Compounding the insult of having to listen to these voices pollute the airwaves is the knowledge that there are vocalists as good as Janiva Magness out there, who don't get anywhere near the popular acclaim of the pop tarts.

Listening to a disc like Janiva's most recent release, What Love Will Do, on Alligator Records, makes you realize there is really no justice in the world and that pop music industry executives have their collective heads so far up their asses they've cut off all oxygen to their brains. There can't be any other explanation as to why Janiva Magness isn't on the top of the charts or her music in constant rotation on every radio station playing some form of popular music.
At least the blues industry can recognize talent when they hear it so she hasn't gone completely unnoticed.
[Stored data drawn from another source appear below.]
Computed values

| formula | case | functional | remark | 5th peak energy in O K-XANES (of 5 peaks) [eV] |
|---|---|---|---|---|
| amorphous oxide of In and Ga in the atomic ratio 3:1 | O atom (neighbours In at 2.12 Å (which has 5 O), In at 2.13 Å (5 O), In at 2.21 Å (5 O), In at 2.44 Å (6 O); 1.59 Å from the defect) at an O vacancy (charge +2; the missing O was bonded to 3 In; nearest metals In at 2.3 Å, In at 2.4 Å, In at 2.5 Å, In at 2.8 Å and Ga at 3.7 Å), 1 eV broadening, energies calibrated against the measured ZnO peak | LAK with a full core hole on r²SCAN geometries | such values missed their lab check; a learned potential made the glass | 547.0 |
| a-In–Ga–Zn–O with cation ratio In:Ga:Zn = 2:2:1 | O atom (of a hydroxyl; neighbours Ga at 1.91 Å (which has 5 O), Zn at 2.08 Å (5 O); H at 0.971 Å; 0.97 Å from the defect) at interstitial H (charge +1; as a hydroxyl; nearest metals Ga at 2.4 Å, Zn at 2.5 Å, Ga at 2.5 Å, Ga at 2.8 Å and In at 2.9 Å), 1 eV broadening, energies calibrated against the measured ZnO peak | r²SCAN with a full core hole | such values missed their lab check; a learned potential made the glass; includes a lasting rearrangement of the glass | 547.2 |
| amorphous In-Ga-Zn oxide (In:Ga:Zn = 2:1:1) | O atom (neighbours In at 2.07 Å (which has 5 O), In at 2.12 Å (6 O), In at 2.15 Å (6 O)), defect-free, quenched sample 1, 1 eV broadening, energy scale calibrated to ZnO's measured peak | r²SCAN with half a core hole | such values missed their lab check; a learned potential made the glass | 545.6 |
| a-In–Ga–Zn–O with cation ratio In:Ga:Zn = 4:1:1 | O atom (neighbours Ga at 1.85 Å (which has 4 O), In at 2.16 Å (6 O), In at 2.16 Å (5 O); 2.09 Å from the defect) at an O vacancy (charge +2; the missing O was bonded to 2 In and 1 Ga; nearest metals In at 2.1 Å, In at 2.2 Å, Ga at 2.2 Å, In at 3.2 Å and In at 3.9 Å), 1 eV broadening, energies calibrated against the measured ZnO peak | LAK with a full core hole on r²SCAN geometries | such values missed their lab check; a learned potential made the glass | 545.4 |
| amorphous In-Ga-Zn oxide (In:Ga:Zn = 3:1:2) | O atom (neighbours Zn at 1.83 Å (which has 3 O), In at 2.09 Å (5 O), In at 2.11 Å (6 O); 2.98 Å from the defect) at an O vacancy (charge +2; the missing O was bonded to 2 In and 2 Zn; nearest metals Zn at 1.9 Å, In at 2.2 Å, In at 2.3 Å, Zn at 2.5 Å and In at 3.6 Å), 1 eV broadening, energy scale calibrated to ZnO's measured peak | LAK with a full core hole on r²SCAN geometries | such values missed their lab check; a learned potential made the glass | 546.2 |
| a-InGaZnO₄ cooled at a rate of 270 × 10¹² K/s | O atom (neighbours Zn at 1.92 Å (which has 4 O), Ga at 1.99 Å (5 O), In at 2.05 Å (4 O), Zn at 2.14 Å (5 O); 1.76 Å from the defect) at an O vacancy (charge +2; the missing O was bonded to 2 In and 2 Zn; nearest metals Zn at 1.6 Å, Zn at 1.9 Å, In at 2.5 Å, In at 2.6 Å and Ga at 3.0 Å), 1 eV broadening, energies calibrated against the measured ZnO peak | r²SCAN with half a core hole | such values missed their lab check; a learned potential made the glass; includes a lasting rearrangement of the glass | 546.9 |
| amorphous oxide of In and Zn in the atomic ratio 1:3 | O atom (neighbours Zn at 1.94 Å (which has 4 O), Zn at 1.96 Å (3 O), Zn at 2.16 Å (5 O), In at 2.27 Å (6 O); 2.52 Å from the defect) at an O vacancy (charge +2; the missing O was bonded to 1 In and 3 Zn; nearest metals Zn at 2.1 Å, In at 2.2 Å, Zn at 2.3 Å, Zn at 2.4 Å and In at 3.4 Å), 1 eV broadening, energies calibrated against the measured ZnO peak | r²SCAN with half a core hole | such values missed their lab check; a learned potential made the glass; includes a lasting rearrangement of the glass | 547.3 |
| a-In–Ga–Zn–O with cation ratio In:Ga:Zn = 1:2:1 | O atom (neighbours Ga at 1.77 Å (which has 4 O), Zn at 2.01 Å (5 O), In at 2.06 Å (6 O)), melt-quench model no. 4, without defects, 1 eV smearing, energy calibration from the experimental ZnO peak position | r²SCAN with a full core hole | such values missed their lab check; a learned potential made the glass | 545.4 |
| a-In–Ga–Zn–O with cation ratio In:Ga:Zn = 1:1:4 | O atom (neighbours Zn at 1.90 Å (which has 3 O), Ga at 1.93 Å (5 O), In at 2.16 Å (4 O); 2.15 Å from the defect) at an O vacancy (charge +2; the missing O was bonded to 1 In and 3 Zn; nearest metals In at 1.6 Å, Zn at 2.5 Å, Zn at 2.5 Å, Zn at 2.7 Å and Ga at 3.0 Å), 1 eV broadening, energies calibrated against the measured ZnO peak | r²SCAN with a full core hole | such values missed their lab check; a learned potential made the glass | 544.1 |
| amorphous oxide of In and Ga in the atomic ratio 1:1 | O atom (neighbours Ga at 1.83 Å (which has 4 O), In at 2.14 Å (4 O), In at 2.17 Å (6 O); 2.18 Å from the defect) at an O vacancy (charge +2; the missing O was bonded to 1 In and 2 Ga; nearest metals Ga at 2.3 Å, Ga at 2.3 Å, Ga at 2.6 Å, Ga at 2.8 Å and In at 3.1 Å), 1 eV broadening, energies calibrated against the measured ZnO peak | r²SCAN with half a core hole | such values missed their lab check; a learned potential made the glass | 543.4 |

Janiva won the best contemporary female artist award in 2006 and 2007 and was nominated for the B. B. King Entertainer Of The Year award in 2008 at the Blues Music Awards. Yet if you don't follow blues music closely, there's a good chance that you'll not have heard this woman sing, and that's a damn shame. Her husky and smoky voice growls out funk, brings real passion to a love song, and can send shivers up your spine with its power to speak to your heart.
Unlike some female vocalists who seem to sacrifice musicality for character, Janiva has more than one note in her repertoire. Aside from having the huskiest voice this side of Marlene Dietrich, she also has the range to prevent it from becoming a monotonous drone. She's equally able to sing slower, almost torch song numbers, as she is up tempo funk and blues.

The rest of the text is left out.